Another example would be changing default options in core - recently I tried to push for making the enhanced recentchanges the default, but one of the blockers was that I'd need to let the Wikimedia communities know as the change would be applied there as well.
Unfortunately I didn't have any idea when such a change could or would be merged or deployed, so not only did I not have any timeframe to give said the communities, I didn't even know when it would be appropriate to tell them (if it happens months later, mentioning now would not be very helpful) - or even if it ever would really happen at all. As it was the change just sat in gerrit for a month before James Forrester agreed to merge it.
In this case it turns out there was another problem and now we're waiting on the wikidata folks to resolve that issue (namely that the enhanced recentchanges code kind of sucks), but the point is in many cases there is just no way volunteers can even know if something will actually be merged, let alone the timeframe, and thus expecting us to inform folks in these circumstances is a little ridiculous in general.
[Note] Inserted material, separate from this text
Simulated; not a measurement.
{"material": "Fd-3m MgAl₂O₄(100) on Pnma Ba₅P₄(010)", "family": "junctions of semiconductors and insulators", "design": {"substrate": "Ba5P4", "film": "MgAl2O4", "fit": 1}, "method": "Our DFT code. r²SCAN+rVV10 with PAW at 480 eV and a dipole correction, on two stoichiometric slabs that meet at one interface, in vacuum. A metal's slab is about 12 Å thick, and another's about 18 to 22 Å, or less in the densest crystals. The learned potential PET-MAD, with D3, thins the strained film, relaxes each slab's far face, and searches the placings of a few stored endings. It moves a magnetic metal, and some other magnets, only as a whole, and those thin as a usual metal does. For up to three pairs of endings, DFT then relaxes up to 6 Å on each side of the interface, with the rest of the film rigid, and the same atoms of each slab alone. The values are those of the pair with the highest work of separation less the cost of its two cuts, which is the potential's less what the bare slabs gain in DFT. Band edges are the unstrained bulk crystals' in HSE06, plus spin–orbit shifts from r²SCAN in VASP where an element is as heavy as Cu (in a magnet, only with Se, Br, Te or I). They are lined up by the atoms' potentials in each slab's middle, and followed to the interface along any field there. Where a metal's carriers enter r²SCAN's own bands, they are read just behind the relaxed atoms. The crystals were relaxed once beforehand in VASP's r²SCAN+rVV10, and PET-MAD ranked their faces.", "check_against_measurements": {"summary": "The valence offsets were compared with published measurements on 103 pairs, whatever face was measured, and the conduction offsets on 40, many of them derived from measured gaps. They were 0.91 and 0.93 eV off (root mean square). Half of the valence offsets were within 0.38 eV, but 19 missed by over 1 eV, and the worst by 3.9 eV. Sorted afterwards, those with a face that is said to be made neutral by a partly filled plane, or with a warning of a field, did no better than predicting no change, and those with a gap of over 6 eV were about 1.2 eV off. The work and the dipole are unchecked. About a fifth of the library was added after this comparison: most of its magnets, ordered alloys and semimetals, every crystal of over 24 atoms, and those with Pr, Nd or a noble gas.", "properties": {"valence offset": {"bar": "missed, with a mean error in a change of 0.92 eV, against a bar of 0.35 and 1.76 for predicting no change", "least_change_taken_as_resolved": "0.95 eV"}, "conduction offset": {"bar": "missed, with a mean error in a change of 0.70 eV, against a bar of 0.35 and 1.42 for predicting no change", "least_change_taken_as_resolved": "0.95 eV"}}}, "known_limit": "Our DFT code often warns that a k-mesh, which is shifted off Γ, lacks the crystal's symmetry. For 107 bulk crystals with that warning, the HSE06 gaps were within 0.1 eV of VASP's. Its effect on the slabs is untested.", "no_result": "The band edges of bulk Ba₅P₄ couldn't be calculated, so no DFT was run on the interface. The electrons did not reach self-consistency.", "run_times": ["r²SCAN+rVV10 potentials and edges of a bulk crystal in our DFT code, 2 runs (14 to 36 atoms): 4 to 35 s each on 16 vCPUs (AMD EPYC, Intel Xeon).", "HSE06 band edges of a bulk crystal in our DFT code (36 atoms): 22 s on 60 vCPUs (AMD EPYC).", "a step, with no result: 1,760 s on 16 vCPUs (AMD EPYC).", "HSE06 band edges of a bulk crystal in our DFT code (14 atoms): 11 s on 16 vCPUs (Intel Xeon).", "structure search with the learned potential PET-MAD and D3 (180 atoms): 910 s on 16 vCPUs (AMD EPYC)."]}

Don't get me wrong, I'd personally be happy to let folks know of such changes, but given how utterly unreliable the review process can be for changes coming from volunteers, it's just not a reasonable expectation.
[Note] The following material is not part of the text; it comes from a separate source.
[-9.673, 2.736, 3.869], [-11.608, 4.104, 3.869], [-5.804, 2.736, 3.869], [-7.738, 4.104, 3.869], [0.008, -0.006, 5.837], [-1.91, 1.39, 5.81], [-15.492, -0.019, 5.838], [-17.413, 1.386, 5.862], [-11.633, -0.018, 5.803], [-13.56, 1.358, 5.816], [-7.734, 0.016, 5.78], [-9.691, 1.332, 5.77], [-3.856, 0.034, 5.775], [-5.806, 1.381, 5.782], [-3.874, 4.11, 7.662], [-11.607, 4.034, 7.704], [-7.794, 4.112, 7.688], [-15.466, 4.071, 7.797], [-9.665, 2.698, 7.665], [-5.84, 2.806, 7.671], [-19.339, 4.162, 7.842], [-1.939, 2.774, 7.75], [-17.424, 2.747, 7.831], [-13.535, 2.663, 7.795], [-3.873, 5.567, 9.5], [-11.484, 5.306, 9.664], [-5.873, 1.314, 9.458], [-0.076, 0.225, 9.7], [-15.547, 5.441, 9.727], [-7.694, 5.306, 9.716], [-13.5, 1.196, 9.712], [-2.024, 1.534, 9.713], [-9.742, 1.539, 9.716], [-17.377, 1.548, 9.934], [-9.602, 5.282, 11.323], [-13.338, 2.853, 11.362], [-17.33, 5.057, 11.531], [-6.535, 4.016, 11.509], [-4.384, 4.422, 11.527], [-10.277, 2.898, 11.615], [-5.933, 1.69, 11.765], [-15.145, 4.356, 11.969], [-0.463, 5.218, 12.05], [-17.076, 2.463, 12.34], [-2.436, 2.49, 12.615], [-12.515, 5.494, 12.895], [-7.357, 5.559, 13.006], [-11.989, 2.725, 13.458], [-4.659, 0.297, 13.413], [-14.768, 2.609, 13.466], [-18.84, 3.818, 13.511], [-18.89, 1.196, 13.612], [-9.539, 4.117, 13.699], [-9.539, 1.488, 13.674], [-2.029, 5.312, 13.82], [-16.274, 5.37, 14.794], [-6.706, 2.855, 14.817], [-1.231, 2.751, 15.308], [-10.995, 5.471, 15.415], [-13.306, 1.291, 15.529], [-3.579, 4.067, 15.567], [-8.364, 5.548, 15.669], [-13.194, 3.976, 15.679], [-18.029, 2.612, 15.759], [-3.456, 1.347, 15.631], [-15.464, 2.668, 16.075], [-5.751, 5.55, 15.923], [-0.621, 5.471, 16.758], [-10.374, 2.719, 16.76], [-14.732, 5.444, 17.426], [-5.031, 2.733, 17.38], [-16.956, 1.354, 17.867], [-7.258, 4.137, 17.725], [-2.43, 2.726, 17.724], [-12.167, 5.499, 17.759], [-16.958, 4.073, 17.812], [-7.276, 1.391, 17.749], [-19.199, 2.733, 18.16], [-9.538, 5.455, 18.124], [-4.346, 5.481, 18.701], [-14.0, 2.723, 18.841], [-18.51, 5.478, 19.549], [-8.842, 2.742, 19.439], [-1.358, 1.406, 19.931], [-11.101, 4.062, 19.861], [-6.259, 2.77, 19.873], [-15.915, 5.446, 19.9], [-1.407, 4.142, 19.792], [-11.092, 1.336, 19.862], [-3.64, 2.766, 20.122], [-13.356, 5.465, 20.169], [-8.047, 5.477, 20.789], [-17.708, 2.775, 20.856], [-2.954, 5.459, 21.518], [-12.505, 2.727, 21.818]]}}], "notes_on_the_results": {"notes": ["in all of its cells the two crystals have mixed, so the interface isn't abrupt: the barrier there is that of the mixed layer found, and not of the contact's own crystal and face, and the interface energy includes the heat of that reaction, as far as this thin cell and short search let it go", "the search could add or remove atoms at the chemical potentials given, as if from a reservoir, and the interface energy includes what that gained; had the two crystals been their only source, with pure elements left over, the same cells would give 0.71 J/m², or less if those elements reacted in turn"]}, "run_times": ["structure search with the learned potential PET-MAD, 2 runs (205 to 228 atoms): 704 to 831 s each on 16 vCPUs (AMD EPYC).", "r²SCAN relaxation in our DFT code, 2 runs (205 to 228 atoms): 535 to 539 s each on 16 vCPUs (AMD EPYC, Intel Xeon).", "r²SCAN single point in our DFT code (228 atoms): 927 s on 60 vCPUs (AMD EPYC).", "r²SCAN single point in our DFT code (205 atoms): 152 s on 60 vCPUs (Intel Xeon)."]}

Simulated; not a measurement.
{"formula": "La2AuZn5", "space_group": "Cmcm", "property": "Bader charges", "method": {"name": "r²SCAN, with Bader's analysis of the density", "program": "our DFT code", "known_error": "In our tests on over 100 crystals, our DFT code's and VASP's mean charges of an element differed by 0.01 e in the median, and by about 0.3 e at most, in perchlorates, where our DFT code's match a calculation with all the electrons."}, "notes": ["Sites are numbered by element in the order of the structure's list, and are given only where an element's atoms differ by 0.05 e or more.", "A Bader charge is not an oxidation state: in a salt it's usually smaller, and in an alloy it also counts how the atoms share the space.", "Our own script averages the atoms' charges, and gives any maximum of the density on a bond between two like atoms of a non-metal or metalloid to those atoms.", "Electrons between the atoms, as in an electride, count as an atom's unless the density has a maximum there.", "The values leave out spin–orbit coupling."], "values": {"mean_charges_e": {"La": 1.5, "Au": -1.38, "Zn": -0.32}, "charges_of_unlike_sites_e": {"La1": 1.56, "La2": 1.43, "Zn1": -0.1, "Zn2": -0.44, "Zn3": -0.32}, "mean_basin_volumes_Å3": {"La": 22.8, "Au": 30.0, "Zn": 18.1}}, "structure": {"cell": {"a": 4.384, "b": 16.662, "c": 9.088}, "sites": [["La", "4a", 0, 0, 0], ["La", "4c", 0, 0.2005, 0.25], ["Au", "4c", 0, 0.5547, 0.25], ["Zn", "4c", 0, 0.3977, 0.25], ["Zn", "8f", 0, 0.1841, 0.611], ["Zn", "8f", 0, 0.3447, 0.5157]], "relaxed_in": "r²SCAN", "starting_structure": "a calculated one from the Alexandria database"}, "ground_state": {"method": "r²SCAN", "program": "our DFT code", "energy_above_hull_meV_per_atom": 15, "magnetic_order": "none"}, "run_times": {"this_property": ["Our DFT code, r²SCAN single point with Bader charges (16 atoms, 270 k-points): 24 s on 16 vCPUs (AMD EPYC)."]}}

On 21/03/13 16:43, Quim Gil wrote:
On 03/21/2013 02:55 AM, Niklas Laxström wrote:
I've seen a couple of instances where changes to MediaWiki are blocked until someone informs the community.
Someone is a volunteer.
Community is actually just the Wikimedia project communities. Or at least the biggest ones which are expected to complain and where the complaining would hurt.
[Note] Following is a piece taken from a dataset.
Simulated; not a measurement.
{"material": "TiNiGa on GaAs(110)", "family": "metallic compounds on III–V and II–VI semiconductors", "design": {"semiconductor": "GaAs", "face": "(110)", "contact": "TiNiGa"}, "name": "TiNiGa on GaAs(110)", "semiconductor": "GaAs", "semiconductor_face": "(110)", "contact": "TiNiGa", "contact_structure": "relaxed from COD 1522447", "contact_space_group": "P-62m", "spin": "parallel moments", "terminating_element": null, "segregated_element": null, "method": "Periodic cells of alternating semiconductor and contact, each with two interfaces and its own orientation of the contact, which takes the strain. The learned potential PET-MAD chose each cell's endings and arrangement. Our DFT code then relaxed all but the semiconductor's middle in r²SCAN (PAW, 480 eV). A barrier joins r²SCAN's Fermi level to the bulk's HSE06 band edges through the electrostatic potential in that middle, with spin–orbit coupling in the valence edge. It and the interface energy are means of the cell's two interfaces. The interface energy is against the bulk semiconductor and the strained contact, whose strain energy is the learned potential's, at the chemical potentials given, and against the pure element for any added atoms. A relaxation has settled once its forces are under 0.12 eV/Å and the next step promises under 0.03 eV, or once they are under 0.35 eV/Å and two steps have gained under 0.03 eV.", "check_against_measurements": {"summary": "This method failed its comparison with measurements on such contacts. Against 47 published barriers of cleanly laid contacts on III–V crystals, nearly all pure metals and two on an antimony-covered face, it was 0.30 eV off (root mean square), and 0.19 eV too low on average. The difference between two contacts on one crystal was 0.22 eV off, which is worse than the 0.17 eV of predicting none, though the difference between two semiconductors under one metal did beat that. These compounds, the ordered alloys and interface energies are unchecked. So these values are this method's, and aren't known to be a real contact's.", "properties": {}}, "notes": ["arsenic's chemical potential is against its layers as r²SCAN relaxed them, which lie much further apart than in grey arsenic", "every interface is clean and at 0 K; the search lets the outer 3 to 4 Å of each crystal mix, which for a reactive metal can take up most or all of the contact, as that may be only 11 Å thick", "the search is short and can miss the lowest arrangement, and the barriers have no image lowering or band bending", "the k-mesh is shifted to leave out the zone's centre, so states at a band's very edge aren't sampled; a negative barrier means that the Fermi level lies in the band, and its size is rough", "VASP supplied the band edges' small steps from the k-mesh to the true extrema, and the spin–orbit shift", "the learned potential has no spin; in r²SCAN the moments were set parallel and no other order was tried, though the real crystal may be antiferromagnetic or nonmagnetic"], "caution": "Some of these results are doubtful; see the notes after them.", "electron_barrier_eV": 0.48, "hole_barrier_eV": 0.74, "hse06_band_gap_eV": 1.23, "interface_energy_J_per_m2": 0.84, "values_are": "means over the cells", "cells_without_a_result": 0, "barrier_standard_error_eV": 0.1, "barrier_standard_error_is": "from the 0.14 eV by which such a contact's cells usually scatter", "chemical_potentials_against_the_elements_eV": {"Ga": -0.45, "As": -0.45, "Ti": -0.65, "Ni": -0.65}, "cells": [{"contact_face": "(10-10)", "contact_strains_percent": [6.7, 2.3], "area_angstrom2": 68.2, "formula": "As41Ga54Ni19Ti24", "electron_barrier_eV": 0.47, "hole_barrier_eV": 0.75, "interface_energy_J_per_m2": 0.79, "rough_electron_barriers_at_the_semiconductors_upper_and_lower_faces_from_the_field_in_its_middle_eV": 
0.1912, 0.7802], ["O", 0.4042, 0.7231, 0.8367], ["Ho", 0.5264, 0.794, 0.6824], ["O", 0.1086, 0.7988, 0.6576], ["O", 0.0799, 0.5942, 0.714], ["O", 0.9982, 0.1694, 0.7599], ["O", 0.8395, 0.6653, 0.9592], ["O", 0.0226, 0.4983, 0.6567], ["O", 0.6817, 0.3574, 0.658], ["O", 0.5389, 0.0708, 0.8504], ["Ho", 0.0323, 0.8028, 0.8719], ["O", 0.1705, 0.4624, 0.7809], ["O", 0.6621, 0.3367, 0.958], ["O", 0.4147, 0.3781, 0.7164], ["O", 0.1619, 0.3544, 0.8476], ["O", 0.5199, 0.6946, 0.893], ["Ho", 0.7679, 0.0642, 0.7481], ["O", 0.9496, 0.8047, 0.7216], ["Ho", 0.0033, 0.41, 0.7495], ["Ho", 0.3475, 0.1572, 0.7435], ["Ho", 0.3064, 0.9953, 0.9315], ["O", 0.501, 0.5394, 0.9586], ["O", 0.4967, 0.1602, 0.911], ["O", 0.8588, 0.168, 0.9578], ["Ho", 0.4325, 0.837, 0.7486], ["O", 0.4448, 0.4576, 0.6539], ["O", 0.3348, 0.6689, 0.6552], ["O", 0.0108, 0.052, 0.6554], ["Ho", 0.8604, 0.8564, 0.6779], ["Ho", 0.486, 0.8854, 0.8741], ["O", 0.0032, 0.5218, 0.8398], ["O", 0.5293, 0.2154, 0.7146], ["Ho", 0.075, 0.2311, 0.806], ["Ho", 0.6842, 0.6455, 0.8753], ["O", 0.1793, 0.8259, 0.8364], ["Ho", 0.9584, 0.2023, 0.6827], ["Hf", 0.0301, 0.3255, 0.9334], ["O", 0.6931, 0.8532, 0.6522], ["O", 0.0106, 0.491, 0.9572], ["Ho", 0.51, 0.7601, 0.9385], ["Ho", 0.4728, 0.3601, 0.9343], ["Ho", 0.3451, 0.5206, 0.8699], ["Ho", 0.8473, 0.9732, 0.9228], ["Ho", 0.539, 0.2621, 0.8695], ["Ho", 0.6675, 0.1535, 0.9337], ["Ho", 0.4911, 0.3735, 0.8063], ["Ho", 0.9285, 0.5915, 0.6818], ["Ho", 0.3274, 0.4686, 0.7475], ["O", 0.275, 0.8084, 0.7799], ["Ho",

This situation seems completely unfair to me. WMF should be able to communicate upcoming changes itself, not throw it to volunteers. Volunteers can help, but they should not be responsible for this to happen.
Can you point to the changes blocked, or to anything that would give a better idea to those of us that don't know what are the cases you are talking about?
I agree with the principle, but without more details it is difficult to help fixing the problem.